What is the worst case for the sum of sum of ones in binary representation of all divisors of $$$k (1 \lt = k \lt = 10^9)$$$? I wrote solution in F that works $$$O(n^3*X)$$$, where $$$X$$$ is the sum I mentioned before. (My submission)
UPD: I figured out, that instead of using all divisors, I could just used $$$k$$$. But the solution above also passed.
1344 for k<=1e9, Refer here for different limits.
Yeah, I know that number of divisors is $$$O(\sqrt[3]{k})$$$. But I also interested in sum of ones in binary representation.
For example: k = 6
1: 001, number of ones is 1
2: 010, 1
3: 011, 2
6: 110, 2
So, $$$X = 1 + 1 + 2 + 2 = 6$$$. It seems in the worst case my solution should work in $$$O(n^{3} \sqrt[3]{k} \log{k})$$$ and get TL. Yeah, $$$O(n^3 \sqrt[3]{n})$$$ also shouldn't pass. (probably it passed, because of weak test cases).
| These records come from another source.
O 10.672 6.964 9.843
O 6.979 10.162 9.825
O 5.069 4.312 10.313
O 1.452 7.493 10.35
O 10.568 10.667 10.346
O 8.941 1.174 10.365
O 5.674 8.347 11.238
Si 4.676 0.448 11.336
O 0.174 2.128 11.275
Si 0.912 3.571 11.279
O 9.355 5.263 11.35
Si 10.097 6.707 11.328
Si 6.371 9.805 11.269
O 1.991 11.665 11.471
O 3.519 1.578 11.551
O 5.272 10.975 11.564
O -0.134 4.733 11.661
O 9.044 7.877 11.68
O 7.18 3.841 11.801
Si 5.702 4.463 11.775
Si 9.418 1.324 11.902
Si 2 7.664 11.868
O -0.226 10.246 11.944
Si -1.722 10.836 11.857
O 3.482 7.034 11.985
O 10.905 0.752 12.109
H 5.975 12.313 12.169
O 2.134 3.651 12.348
O 5.806 5.965 12.312
O 2.128 9.213 12.296
O -1.638 12.393 12.285
O 5.807 0.784 12.437
Si 12.462 1.089 12.393
Si 8.643 4.241 12.371
O 11.276 6.762 12.427
Si 5.008 7.374 12.36
O 7.536 9.905 12.38
Si 1.275 10.579 12.445
H 4.746 10.841 12.379
O 9.432 2.832 12.459
O 8.329 0.394 12.743
Si 3.36 2.682 12.722
O 4.784 3.555 12.816
Si -0.278 5.873 12.815
O 1.003 6.855 12.841
Si 8.846 9.045 12.791
O 10.14 10.015 12.833
H 5.783 2.94 13.662
O 8.61 4.971 13.821
O 5.093 8.056 13.819
O -0.218 1.778 13.857
Ge 6.589 0.447 13.984
O 1.186 11.117 13.963
F 4.477 11.373 13.951
O 3.035 2.065 14.173
F 6.547 2.549 14.189
H 5.958 8.239 14.206
O 8.491 8.405 14.238
H 0.654 1.697 14.267
H -0.523 4.235 14.317
O -0.47 5.196 14.267
H 1.984 11.384 14.432
H 8.944 7.596 14.496
H 3.673 1.45 14.578
H 8.403 4.427 14.587
F 5.109 0.527 14.969
F 7.723 0.663 15.25

A slab (4 F, 1 Ge, 18 H, 63 O and 31 Si atoms), relaxed in r2SCAN+rVV10 with the first 40 atoms held:
117
Lattice="12.8567 0 0 -2.0524 12.6918 0 0 0 25" pbc="T T F"
H 7.08 2.814 6
H 3.353 5.987 6
H -0.375 9.16 6
H 8.755 12.333 6
H 1.73 0.184 6.474
H 10.859 3.357 6.474
H 7.132 6.53 6.474
H 3.405 9.703 6.474
O 5.86 1.102 7.332
O 2.133 4.275 7.332
O 11.262 7.448 7.332
O 7.535 10.621 7.332
Si 6.589 2.542 7.355
Si 2.862 5.715 7.355
Si -0.866 8.888 7.355
Si 8.264 12.061 7.355
Si 2.254 0.295 7.843
O 9.267 0.518 7.774
Si 11.383 3.467 7.843
O 5.539 3.691 7.774
Si 7.656 6.64 7.843
O 1.812 6.864 7.774
Si 3.929 9.813 7.843
O 10.941 10.037 7.774
O 0 2.816 7.898
O 9.129 5.989 7.898
O 5.402 9.162 7.898
O 1.675 12.335 7.898
Si 5.232 0.017 8.345
O 2.383 1.84 8.29
Si 1.505 3.19 8.345
O 11.512 5.013 8.29
Si 10.634 6.363 8.345
O 7.785 8.186 8.29
Si 6.907 9.536 8.345
O 4.058 11.358 8.29
O 7.806 2.577 8.414
O 4.078 5.75 8.414
O 0.351 8.923 8.414
O 9.481 12.096 8.414
Si 5.37 4.896 8.839
Si 9.108 1.719 8.854
O 10.408 2.675 8.869
O 6.684 5.837 8.869
Si 1.652 8.065 8.855
O 2.953 9.026 8.863
Si 10.782 11.239 8.852
O -0.768 12.192 8.865
O 5.23 0.655 9.837
O 1.527 3.84 9.817
O 6.987 10.163 9.823
O 10.649 6.935 9.855
O 5.08 4.31 10.311
O 10.6 10.672 10.349
O 8.923 1.152 10.365
O 1.477 7.497 10.35
O 0.104 2.151 11.223
Si 4.649 0.541 11.33
Si 0.856 3.587 11.258
Si 10.042 6.702 11.335
O 5.646 8.416 11.28
Si 6.391 9.846 11.281
O 9.227 5.297 11.373
O 3.497 1.632 11.602
O -0.179 4.774 11.598
O 5.33 11.058 11.56
O 9.043 7.926 11.664
O 2.134 11.742 11.653
O 7.1 3.749 11.83
Si 5.645 4.478 11.811
Si 9.441 1.329 11.891
Si 2.01 7.675 11.874
O -0.158 10.336 11.937
Si -1.678 10.87 11.853
O 3.49 7.041 12.025
O 10.912 0.732 12.101
H 6.339 1.856 12.059
O 5.862 6.004 12.25
H 6.026 12.286 12.245
O 5.921 1.012 12.327
O 2.154 9.231 12.284
H 4.727 10.95 12.323
O -1.614 12.431 12.265
Si 12.461 1.111 12.371
O 9.455 2.857 12.37
O 2.011 3.635 12.386
Si 8.569 4.215 12.378
O 11.218 6.739 12.442
Si 5.025 7.385 12.379
O 7.572 9.957 12.375
Si 1.33 10.603 12.51
O 8.382 0.398 12.789
Si 3.309 2.769 12.772
O 4.639 3.698 12.802
Si -0.301 5.882 12.788
O 0.965 6.89 12.816
Si 8.88 9.088 12.784
O 10.196 10.033 12.827
O -0.218 1.814 13.825
O 8.531 4.9 13.843
F 4.322 11.618 13.795
O 5.132 8.018 13.859
F 7.226 2.317 14.144
O 1.221 11.058 14.051
Ge 6.855 0.603 14.167
H 0.657 1.761 14.236
O 2.989 2.105 14.204
O -0.425 5.182 14.235
H 6.005 8.158 14.246
O 8.524 8.457 14.234
H -0.566 4.231 14.276
H 9.023 7.691 14.534
H 2.022 11.359 14.495
H 8.207 4.338 14.556
H 3.719 1.65 14.658
F 5.29 0.835 14.959
F 7.885 0.187 15.474

A slab (4 F, 1 Ge, 18 H, 63 O and 31 Si atoms), relaxed in r2SCAN+rVV10 with the first 40 atoms held:
117
Lattice="12.8567 0 0 -2.0524 12.6918 0 0 0 25" pbc="T T F"
H 7.08 2.814 6
H 3.353 5.987 6
H -0.375 9.16 6
H 8.755 12.333 6
H 1.73 0.184 6.474
H 10.859 3.357 6.474
H 7.132 6.53 6.474
H 3.405 9.703 6.474
O 5.86 1.102 7.332
O 2.133 4.275 7.332
O 11.262 7.448 7.332
O 7.535 10.621 7.332
Si 6.589 2.542 7.355
Si 2.862 5.715 7.355
Si -0.866 8.888 7.355
Si 8.264 12.061 7.355
Si 2.254 0.295 7.843
O 9.267 0.518 7.774
Si 11.383 3.467 7.843
O 5.539 3.691 7.774
Si 7.656 6.64 7.843
O 1.812 6.864 7.774
Si 3.929 9.813 7.843
O 10.941 10.037 7.774
O 0 2.816 7.898
O 9.129 5.989 7.898
O 5.402 9.162 7.898
O 1.675 12.335 7.898
Si 5.232 0.017 8.345
O 2.383 1.84 8.29
Si 1.505 3.19 8.345
O 11.512 5.013 8.29
Si 10.634 6.363 8.345
O 7.785 8.186 8.29
Si 6.907 9.536 8.345
O 4.058 11.358 8.29
O 7.806 2.577 8.414
O 4.078 5.75 8.414
O 0.351 8.923 8.414
O 9.481 12.096 8.414
Si 9.11 1.724 8.85
Si 5.375 4.89 8.85
Si 10.782 11.239 8.846
O 10.409 2.68 8.866
O 6.681 5.844 8.868
Si 1.649 8.065 8.856
O 2.955 9.021 8.866
O -0.77 12.193 8.867
O 5.209 0.653 9.829
O 1.537 3.857 9.807
O 10.656 6.973 9.837
O 6.944 10.152 9.839
O 5.164 4.277 10.329
O 10.58 10.66 10.334
O 8.96 1.173 10.367
O 1.44 7.505 10.353
O 0.118 2.158 11.205
Si 0.865 3.595 11.242
Si 4.667 0.514 11.339
O 9.27 5.302 11.327
Si 10.045 6.73 11.307
O 5.598 8.425 11.323
Si 6.386 9.827 11.314
O 3.485 1.585 11.632
O -0.176 4.777 11.579
O 2.093 11.697 11.578
O 9.029 7.929 11.658
O 5.337 11.042 11.677
Si -1.68 10.866 11.826
Si 9.478 1.375 11.884
Si 5.669 4.443 11.856
Si 1.99 7.654 11.873
O -0.179 10.283 11.902
O 7.149 3.816 12.034
O 3.465 7.014 11.979
O 10.939 0.755 12.12
O -1.585 12.43 12.217
O 5.916 0.907 12.287
O 5.83 5.988 12.265
O 2.132 9.204 12.316
H 6.096 12.319 12.301
Si 12.499 1.113 12.356
O 9.521 2.9 12.383
O 2.021 3.649 12.367
Si 8.648 4.263 12.401
O 11.223 6.778 12.41
Si 4.989 7.359 12.395
O 7.585 9.942 12.387
H 4.74 10.823 12.406
Si 1.303 10.588 12.466
O 8.416 0.469 12.794
Si 3.301 2.75 12.761
O 4.638 3.663 12.822
Si -0.332 5.884 12.76
O 0.966 6.845 12.831
Si 8.903 9.083 12.786
O 10.189 10.066 12.822
Ge 6.664 0.729 13.834
O -0.123 1.791 13.815
O 8.667 4.949 13.89
O 5.125 7.978 13.875
O 1.173 11.082 13.999
H 0.78 1.74 14.169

Didnt solved even c Cuz i <= ai<=n I didnt saw lol
same, I didnt saw it and just start thinking about the binary representation of 10**100, trying to find pattern in base 2 representation of power 10, and many more not work idea :)
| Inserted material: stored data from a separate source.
Relaxed structures: TiSi2

In TiSi2, one Ti atom in 12 was replaced by Fe, Ru or Pt. All runs used one cell of 36 atoms, in which the atoms and the lattice relaxed.

TiSi2 (Fddd), relaxed in GAM (VASP):
{"group": "Fddd", "origin": 2, "cell": {"a": 4.617, "b": 7.821, "c": 8.391}, "sites": [["Si", "16f", 0.125, 0.2882, 0.125], ["Ti", "8b", 0.125, 0.125, 0.625]]}

Fe substituting for Ti in TiSi2 (Fddd), 1 in 12, relaxed in r2SCAN (our DFT code):
{"group": "C222", "cell": {"a": 8.497, "b": 14.214, "c": 8.173}, "sites": [["Fe", "2c", 0, 0.5, 0.5], ["Si", "4i", 0, 0, 0.3409], ["Si", "4j", 0, 0.5, 0.167], ["Si", "4k", 0.25, 0.25, 0.587], ["Si", "4k", 0.25, 0.25, 0.9156], ["Si", "8l", 0.0016, 0.3334, 0.6637], ["Si", "8l", 0.0018, 0.1672, 0.1613], ["Si", "8l", 0.2421, 0.4192, 0.4128], ["Si", "8l", 0.2491, 0.083, 0.0914], ["Ti", "2a", 0, 0, 0], ["Ti", "4g", 0, 0.3341, 0], ["Ti", "4h", 0, 0.1662, 0.5], ["Ti", "4k", 0.25, 0.25, 0.2557], ["Ti", "8l", 0.2489, 0.0835, 0.7525]]}

Fe substituting for Ti in TiSi2 (Fddd), 1 in 12, relaxed in PBEsol (our DFT code):
{"group": "C222", "cell": {"a": 8.476, "b": 14.166, "c": 8.129}, "sites": [["Fe", "2c", 0, 0.5, 0.5], ["Si", "4i", 0, 0, 0.3393], ["Si", "4j", 0, 0.5, 0.1679], ["Si", "4k", 0.25, 0.25, 0.586], ["Si", "4k", 0.25, 0.25, 0.9164], ["Si", "8l", 0.0015, 0.333, 0.6647], ["Si", "8l", 0.0015, 0.167, 0.1625], ["Si", "8l", 0.2425, 0.4188, 0.4135], ["Si", "8l", 0.2491, 0.0829, 0.0899], ["Ti", "2a", 0, 0, 0], ["Ti", "4g", 0, 0.3341, 0], ["Ti", "4h", 0, 0.1662, 0.5], ["Ti", "4k", 0.25, 0.25, 0.2554], ["Ti", "8l", 0.249, 0.0835, 0.7521]]}

Fe substituting for Ti in TiSi2 (Fddd), 1 in 12, relaxed in GAM (VASP):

Same i was thinking hoe to solve it using binary lifting and having problem With 10^100
its strange how a simple constraint change guaranteed that every cycle Will have Ai = i
I did solved it using binary lifting..
yeah it will work just take d = 333 if you know that constraint is i <= ai <= n
if not then you must use some logic to convert 10^100 into binary which i dont know how , maybe you have some insight on it
Instead of jumping on progressive powers of 2, I jumped on progressive powers of 10. Solution link
Damn
I might be wrong but this soln only passed due to it applying 2^100 operation If there were no constraint Like i<=ai<=n this would not have passed
Yes, you are right. Although, we can still convert 10^100 into binary by storing them as strings and then apply binary lifting
Can someone please help me understand this MLE submission on E?
Initital submission
Tried some optimizations
in C . what if array is [ 3 1 2 4 ] ?
That's an invalid input, for each i, i <= a_i <= N
:) shit
omg this trap !!
This garantie there is no cycle. Why this not mention in editorial ?
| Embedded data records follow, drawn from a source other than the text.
Relaxed crystal structures

AgSr2YS4 (Cmmm), relaxed in r2SCAN:
{"group": "Cmmm", "cell": {"a": 11.771, "b": 8.199, "c": 4.122}, "sites": [["Ag", "2a", 0, 0, 0], ["Y", "2b", 0.5, 0, 0], ["Sr", "4f", 0.25, 0.25, 0.5], ["S", "4g", 0.266, 0, 0], ["S", "4j", 0, 0.2643, 0.5]]}

AgCa2YS4 (Cmmm), relaxed in r2SCAN:
{"group": "Cmmm", "cell": {"a": 11.308, "b": 7.914, "c": 4.004}, "sites": [["Ag", "2a", 0, 0, 0], ["Y", "2b", 0.5, 0, 0], ["Ca", "4f", 0.25, 0.25, 0.5], ["S", "4g", 0.2575, 0, 0], ["S", "4j", 0, 0.2595, 0.5]]}

AgCa2LaS4 (Cmmm), relaxed in r2SCAN:
{"group": "Cmmm", "cell": {"a": 11.551, "b": 7.928, "c": 4.13}, "sites": [["Ag", "2a", 0, 0, 0], ["La", "2b", 0.5, 0, 0], ["Ca", "4f", 0.25, 0.25, 0.5], ["S", "4g", 0.2517, 0, 0], ["S", "4j", 0, 0.2479, 0.5]]}

AgCa2YS4 (I4/mmm), relaxed in HSE06:
{"group": "I4/mmm", "cell": {"a": 5.575, "c": 11.545}, "sites": [["Ag", "2a", 0, 0, 0], ["Y", "2b", 0, 0, 0.5], ["Ca", "4d", 0, 0.5, 0.25], ["S", "4c", 0, 0.5, 0], ["S", "4e", 0, 0, 0.2666]]}

AgCa2YS4 (P2/m), relaxed in r2SCAN:
{"group": "P2/m", "cell": {"a": 6.871, "b": 4.004, "c": 6.861, "beta": 109.37}, "sites": [["Ag", "1a", 0, 0, 0], ["Ca", "1e", 0.5, 0.5, 0], ["Y", "1f", 0, 0.5, 0.5], ["Ca", "1g", 0.5, 0, 0.5], ["S", "2m", 0.7554, 0, 0.2598], ["S", "2n", 0.2465, 0.5, 0.2569]]}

It's still solvable but much more complex.
i solved the hard version.. i read it 1 <= Ai in stead of i<= Ai..
with help of python I got the bit representation of 10^100 && then using sparse table solved the problem..
in C i didn't see the (i <= Ai) during the contest.. still somehow solved it..
Yeah.., I too solved it using binary lifting, lol
It is the easiest Problem F in the ABC. AND D is much harder than F.
D has a similar idea to this problem.
How to do the division with mod stuff in E after taking LCM of all numbers? They are using their inbuilt library in editorial so no info. Btw great contest.
I found the questions to be fun atleast the A and B. I am rated 45 before the contest and now 78 as I solved A and B is 11:18 minutes, it was like a record time for me.
HI!!!!!!!!!!!!!!!!!!!!
hi
Is really interesting bro
not first, second and third
C just missed one test case to get the score, so frustrating!
do we get editorial for ABCs?
edited
i <= A[i] <= N, so the number on a cell is either that cell or a cell in front of it; you won't go backwards and won't have a test case like 3 1 2 because of this.